If your just on a HDD try setting the following in /boot/loader.conf as
a temporary workaround:
vfs.zfs.trim.enabled=0

> > I still need to investigate the stack overflow more directly which
> > appears to be caused by the new zfs queuing code when things are
> > running slowly and there's a large backlog of IO's.
> >
> > I would be interested to know you config there so zpool layout and
> > hardware in the mean time.
> 
> The system is a Lenovo ThinkPad R500:
> http://www.nycbug.org/index.cgi?action=dmesgd&do=view&dmesgid=2449
> 
> I'm booting from UFS, the panic occurs while the pool is being imported.
> 
> The pool is located on a single geli-encrypted slice:
> 
> fk_at_r500 ~ $zpool status tank
>   pool: tank
>  state: ONLINE
>   scan: scrub repaired 0 in 4h11m with 0 errors on Sat Mar 22 18:25:01 2014
> config:
> 
>  NAME           STATE     READ WRITE CKSUM
>  tank           ONLINE       0     0     0
>    ada0s1d.eli  ONLINE       0     0     0
> 
> errors: No known data errors
> 
> Maybe geli fails TRIM requests differently.

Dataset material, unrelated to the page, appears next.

| Formula | Symmetry | Case | Theory | Remark | Result |
|---|---|---|---|---|---|
| reaction Ru(hfac)2* + O* → Ru(CF3C(O)CC(CF3)O)(hfac)* + OH* on Ru(0001) | - | hfac: hexafluoroacetylacetonate | harmonic transition-state theory on rev-vdW-DF2 | this method missed its lab check on barriers | log10 of the forward rate constant in site⁻¹ s⁻¹ at 200 °C and unit coverages -7.1; log10 of the forward rate constant in site⁻¹ s⁻¹ at 300 °C and unit coverages -3.5; log10 of the forward rate constant in site⁻¹ s⁻¹ at 400 °C and unit coverages -1.0; 300 °C reverse rate constant per site at unit coverages, log10(k/s⁻¹) 2.8 |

That helps, Xin also reported the issue with geli and thats what I'm testing
with, I believe this is a factor because is significantly slows things down
again meaning more items in the queues, but I've only managed to trigger it
once here as the machine I'm using is pretty quick.

I'll continue looking at this ASAP.

    Regards
    Steve